Hope Bourne is probably the best-known chronicler of Exmoor living today. Through her many books and television appearances she has established herself as a champion of the Moor – its people, its customs, its landscape and its wildlife – expressed in a language both poetic and direct.
There are few other writers who can encapsulate so memorably the virtues of rural life. First published in 1978 and now being reprinted for the first time, Wild Harvest is described by the author as 'The distillation of many years' practical experience of living comfortably and happily on an incredibly small cash income,' tucked in a corner 'of one of the last remaining patches of wilderness county in this South West region of Britain. I love the wilderness. I love its space, its defiant freedom, its proud unconquered spirit, its wild and primal beauty, its challenge to the human soul.' Wild Harvest is a remarkable book by a remarkable woman.

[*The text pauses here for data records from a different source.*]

Simulation summary

Within OFR2, rhombohedral AgNCO (R$\bar{3}$, #148) (remark: doubtful: it includes the strain energy of another functional's geometry) is found to have a formation enthalpy of 0.36 eV atom⁻¹.
V substituting for Ta (15-fold site) in Ta4Cr3 (Cmmm) (1 in 16) was studied in OFR2 (remark: doubtful: it includes the strain energy of another functional's geometry), where its substitution energy E$_{sub}$ equals 0.56 eV.
O substituting for N (site 2 of 3) in Hf3Zr2TiN6 (P-3m1) (1 in 24) was studied in SevenNet-l3i5 (machine-learned potential), where its substitution energy E$_{sub}$ equals -1.08 eV.
The $\mathrm{Sn_{Si}}$ defect in hexagonal Ge$_{3}$Si$_{3}$N$_{8}$ (P$\bar{6}$, #174) (substitution level 1/6) was studied in r2SCAN, where its calculated maximum gap around the Fermi energy equals 3.269 eV and its calculated occupied-unoccupied gap equals 3.269 eV.
Within LDA, the $\mathrm{Sb_{Ti}}$ defect in tetragonal RhTi$_{2}$ (I4/mmm, #139) (25% Sb-doped) is found to have a density of states N(E) averaged over approximately E$_{F}$ ± 0.4 eV of 0.817 states/eV per atom.
A (100) slab of tetragonal Cd$_{5}$SSe$_{4}$ (I$\bar{4}$m2, #119) (8.5 Å thin film) was studied in HISS, where its calculated min. direct gap equals 2.631 eV.
LiScPdGe (F-43m) was studied in HSE06, where its a equals 6.255 Å.
Experiment gives NiTiO3 (R-3) an ordered moment of 2.2 μB (trigonal, for Ni, 4.2 K). ilmenite nickel(II) titanate (R$\bar{3}$, #148) was studied in WC (remark: not the ground state), where its maximum local spin moment equals 1.512 μ_B.
Within vdW-DF2, a neutral As-on-Sb antisite (next to 3 Al and 1 In) in In2Al2AsSb3 (P1) (32-atom cell, from the pure elements) (remark: doubtful: it includes the strain energy of another functional's geometry) is found to have a defect formation energy of -0.82 eV.
In experiments on ZnBaCl4 (Pbcn), the volume is 28.37 Å³/atom (diffraction). Within PET-OMat-S+D3(BJ) (machine-learned potential), orthorhombic ZnBaCl$_{4}$ (Pbcn, #60) is found to have a mean atomic volume of 28.4 A^3/atom.
A (100) slab of tetragonal VSiSb (P4/nmm, #129) (3.5 Å thin film) was studied in HSE12s, where its valence band maximum below the vacuum level equals 4.40 eV.
Within rMS-RPBEl, tetragonal Ta$_{3}$S$_{2}$ (I4/mmm, #139) is found to have a calculated E$_{gap}$ of 0.00 eV.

First-principles data

gaseous P2H4⁻, doublet, anion of: diphosphane by ωB97X-D3(BJ) (remark: the ion is at best metastable) -> Hirshfeld charge q(PH2) per group -0.50 e, Hirshfeld spin density on each PH2 group 0.50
Computed values

Within r2SCAN, Cu<sub>15</sub>O<sub>12</sub>(AsO<sub>4</sub>)<sub>2</sub> (#1) is found to have a shear modulus of 28 GPa and a Young's modulus of 78 GPa.

Within r2SCAN+U, tetragonal LiMnO2 (I41/amd) is found to have a shear modulus of 72 GPa and a Young's modulus of 179 GPa.

Within r2SCAN, Li<sub>5</sub>CuO<sub>3</sub> (#66) is found to have a shear modulus of 58 GPa and a Young's modulus of 143 GPa.

Within PBEsol, CaYFe<sub>4</sub>Si<sub>4</sub> (#123) is found to have a shear modulus of 71 GPa and a Young's modulus of 180 GPa.

Within r2SCAN, Sc<sub>4</sub>Ti<sub>2</sub>O<sub>3</sub>N<sub>3</sub> (#164) is found to have a shear modulus of 144 GPa and a Young's modulus of 356 GPa.

Within r2SCAN+U, CuGaVO<sub>5</sub> (#62) is found to have a shear modulus of 45 GPa and a Young's modulus of 120 GPa.

Nb<sub>4</sub>MnFeGe (#10) was studied in r2SCAN, where its shear modulus equals 99 GPa and its Young's modulus equals 250 GPa.

Within r2SCAN, Y3ScP4 (C2/m) is found to have a shear modulus of 65 GPa and a Young's modulus of 157 GPa.

NaLi<sub>5</sub>Ba<sub>3</sub>Fe<sub>3</sub>Al<sub>3</sub>As<sub>8</sub>P (#59) was studied in PBEsol, where its shear modulus equals 37 GPa and its Young's modulus equals 91 GPa.

Within PBEsol, V<sub>3</sub>MnFe<sub>2</sub>C (#227) is found to have a shear modulus of 136 GPa and a Young's modulus of 350 GPa.

Within r2SCAN, BaFe2As2 (I4/mmm) is found to have a shear modulus of 36 GPa and a Young's modulus of 90 GPa.

Within r2SCAN, ordered Zr<sub>0.75</sub>Ti<sub>0.25</sub>B<sub>2</sub> (#69) is found to have a shear modulus of 240 GPa and a Young's modulus of 543 GPa.

Ge<sub>2</sub>Sb<sub>2</sub>Po<sub>5</sub> (#164) was studied in r2SCAN+D4, where its shear modulus equals 25 GPa and its Young's modulus equals 63 GPa.

Within r2SCAN, FeGeTe (C2/m) is found to have a shear modulus of 7 GPa and a Young's modulus of 20 GPa.

ScTiFeCo<sub>3</sub>GaAl (#160) was studied in r2SCAN, where its shear modulus equals 85 GPa and its Young's modulus equals 211 GPa.

La<sub>2</sub>MoO<sub>6</sub> (#68) was studied in r2SCAN, where its shear modulus equals 48 GPa and its Young's modulus equals 125 GPa.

DFT results

The (100) surface of InGa4P4Sb (Imm2) (7.9 Å film) was studied in GGA-PBEsol, where its ionization energy equals 5.12 eV.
monoclinic ZnBi2O4 (zinc bismuth oxide) [C2/m], (010) facet, 5.1 Å film by HSE12s+SOC => ionization energy 5.9 eV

Ti5NbRh2 (P-4m2) by PET-OMAD-S (machine-learned potential) → formation energy per atom -0.43 eV atom⁻¹
K2NiF4-type Ca2SiO4 (I4/mmm, no. 139) by r2SCAN+D4 → frequency of the lowest Γ-point optical mode (negative values denote imaginary frequencies) 204.5 cm^-1, average high-frequency dielectric constant 3.499, polarization-averaged long-wavelength refractive index 1.871, birefringence n∥ − n⊥ relative to the optic axis 0.007 [lab value: Ca2SiO4 (larnite): refractive index 1.715 (at 589 nm, single tabulated value); Ca2SiO4 (β, P21/c): size of the birefringence 0.016]
NbCu (P63/mmc, no. 194) by r2SCAN+SOC → V/N 16.3 Å^3/atom
HgBe3S3Se (R3m), +2% uniaxial strain along [11-20], other dimensions held by r2SCAN → strain-induced change in total energy 2.734 meV per atom, uniaxial stress (+ tensile, − compressive) 2.429 GPa
BaGeS2 (Pm, no. 6) by PBEsol → shear modulus (VRH average) 24.31 GPa, Hill-averaged Young's modulus 61.57 GPa, polycrystalline Poisson's ratio ν (Hill average) 0.267, longitudinal sound velocity vl (polycrystalline) 4.128 km/s, vt (polycrystal) 2.329 km/s
ZrVCu2Ge4 (P4mm) by PET-OMAD-S (machine-learned potential) → formation energy per atom -0.36 eV atom⁻¹
HfNbP2 (R3m) by PBEsol → formation energy per atom -1.11 eV atom⁻¹
ScZrTaO6 (P42nm, no. 102), +1.2% biaxial strain in the (001) plane by HSE06 → strain perpendicular to the (001) plane -0.710 %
First-principles data

[r2SCAN meta-GGA] TiCuAl (space group No. 156) (remark: doubtful: it includes the strain energy of another functional's geometry): E_form = -0.06 eV/atom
In3Al3P5As (space group P3m1) was studied in BEEF-vdW, where its harmonic mean of the directional hole effective masses equals 0.281 m₀.

Zr2CO (space group R-3m) (uniaxial [0001] strain of -1%) was studied in SevenNet-0 (machine-learned potential), where its strain energy equals 0.723 meV/atom and its uniaxial stress (tension positive) equals -1.766 GPa.

ordered HfS0.5Se1.5 (space group C2/m) was studied in DFT-LDA (remark: doubtful: it includes the strain energy of another functional's geometry), where its formation energy per atom equals -1.44 eV atom⁻¹.

B2CO (space group I-42d) (at 5 GPa) was studied in HSE, where its calculated band gap equals 4.23 eV.

PdPt (space group C2/m) was studied in PET-MAD-S 1.6 (machine-learned potential), where its lowest q = 0 optical phonon frequency ν_opt (minus sign if imaginary) equals 87.33 cm-1.

CsScSe2 (space group R-3m) was studied in GGA-PBEsol, where its second-order elastic constant C13 equals 25.36 GPa, its second-order elastic constant C33 equals 92.25 GPa, its second-order elastic constant C44 equals 27.72 GPa, its isotropic Poisson ratio (VRH) equals 0.247, its polycrystalline longitudinal elastic wave velocity vl equals 3.932 km s⁻¹ and its speed of sound (shear waves, polycrystal) equals 2.279 km s⁻¹.

BaAu (space group R-3m) (in the unit cell of BaIr) was studied in GGA-PBEsol, where its Drude plasma frequency for light polarized in the basal plane equals 1.587 eV, its ⟨ρλ⟩ (orientational average) equals 46.21 10⁻¹⁶ Ω m², its ρλ perpendicular to the c-axis equals 57.83 10⁻¹⁶ Ω m² and its ρ0 × λ (∥ c) equals 32.97 10⁻¹⁶ Ω m².

InGa4Al3As8 (space group R3m) was studied in PET-OMat-S (machine-learned potential), where its formation energy per atom equals -0.36 eV atom⁻¹.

Na4Br3Cl (Pm-3m) (+2% biaxial strain in the (001) plane) was studied in MACE-MPA-0 (machine-learned potential), where its average volume per atom equals 27.5 Å³/atom.

GaAlNAs (R3m) was studied in DFT-PBE, where its E_form equals -0.20 eV per atom.

NbTaN2 (P-6, hexagonal) was studied in PW91 (remark: doubtful), where its average DOS within approximately ±0.4 eV of the Fermi level equals 0.140 states/eV per atom.

TaNbC2 (P4/mmm) was studied in DFT (LDA), where its average volume per atom equals 10.7 Å³/atom.

Sn2Cu2AuAg3 (Amm2, orthorhombic) (under biaxial strain of -0.75% in the (001) plane) was studied in PBE+D3(BJ), where its average DOS within approximately ±0.2 eV of the Fermi level equals 0.265 states/eV per atom.

rock-salt zirconium carbide (Fm-3m, cubic) was studied in rSCAN, where its average DOS within approximately ±0.2 eV of the Fermi level equals 0.135 states/eV per atom.

Within DFT-PBEsol, delta-hafnium dihydride is found to have an E_form of -0.58 eV per atom. Experiment gives HfH2 (I4/mmm) a formation enthalpy of -132.7 kJ/mol, or -0.4583 eV/atom.

Within DFT-PBE, HfNiSi2 (Pmn21) is found to have an average volume per atom of 14.2 Å³/atom.

SiGe5N8 (Pm, monoclinic) (+0.75% strain applied along the [001] axis) was studied in mBJ (remark: doubtful), where its directionally averaged hole effective mass (harmonic mean) equals 5.629 m_0.

In8Te2Se5S (Pm, monoclinic) was studied in MACE-MPA-0+D3(BJ) (machine-learned potential) (remark: without LO-TO splitting), where its highest Γ-point phonon frequency equals 254 cm-1.

Within HSEsol, Mg2AsCl (R3m) (+0.75% uniaxial strain along [0001]) is found to have a computed Eg (direct) of 0.539 eV.

Within DFT-HSE06, InGaN2 (C2/m, monoclinic) (lattice parameters set to ScInN2 values) is found to have a computed Eg of 1.07 eV. Measurements on In0.5Ga0.5N (alloy, wurtzite, P63mc) find a band gap of 1.75 eV (film, 295 K, optical absorption).

rock-salt tantalum carbide (under biaxial strain of -2.4% in the (001) plane) was studied in DFT-PBE, where its average volume per atom equals 10.8 Å³/atom. When unstrained TaC (Fm-3m) is measured, the volume is 11.04 Å³/atom (diffraction).

A free-standing 2D crystal of SnGeBi4Te8 (uniaxial ΔL/L0 = +1% along the in-plane direction orthogonal to a shortest lattice vector) was studied in DFT-PBEsol, where its transverse in-plane strain ε_trans equals -0.235 %.

Within MACE-MPA-0 (machine-learned potential), Zn3CdS4 (Pm, monoclinic) is found to have an average volume per atom of 21.6 Å³/atom.

Mn2Cd2SeTe3 (P3m1, trigonal) (+1% strain applied along the [1-100] axis) was studied in PET-OMat-S (machine-learned potential), where its average volume per atom equals 25.6 Å³/atom.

Hope Bourne was born in Oxford in 1918 but brought up at Hartland in North Devon. She lived on Exmoor for some 60 years, for two decades in a caravan at Ferny Ball near Withypool. Growing or shooting her own food, she earned her living as a writer, publishing four books in her lifetime as well as pamphlets and a regular newspaper column. In later life three television documentaries about her life brought her to the attention of an even wider public. Hope Bourne died in August 2010 a few days short of her 92nd birthday.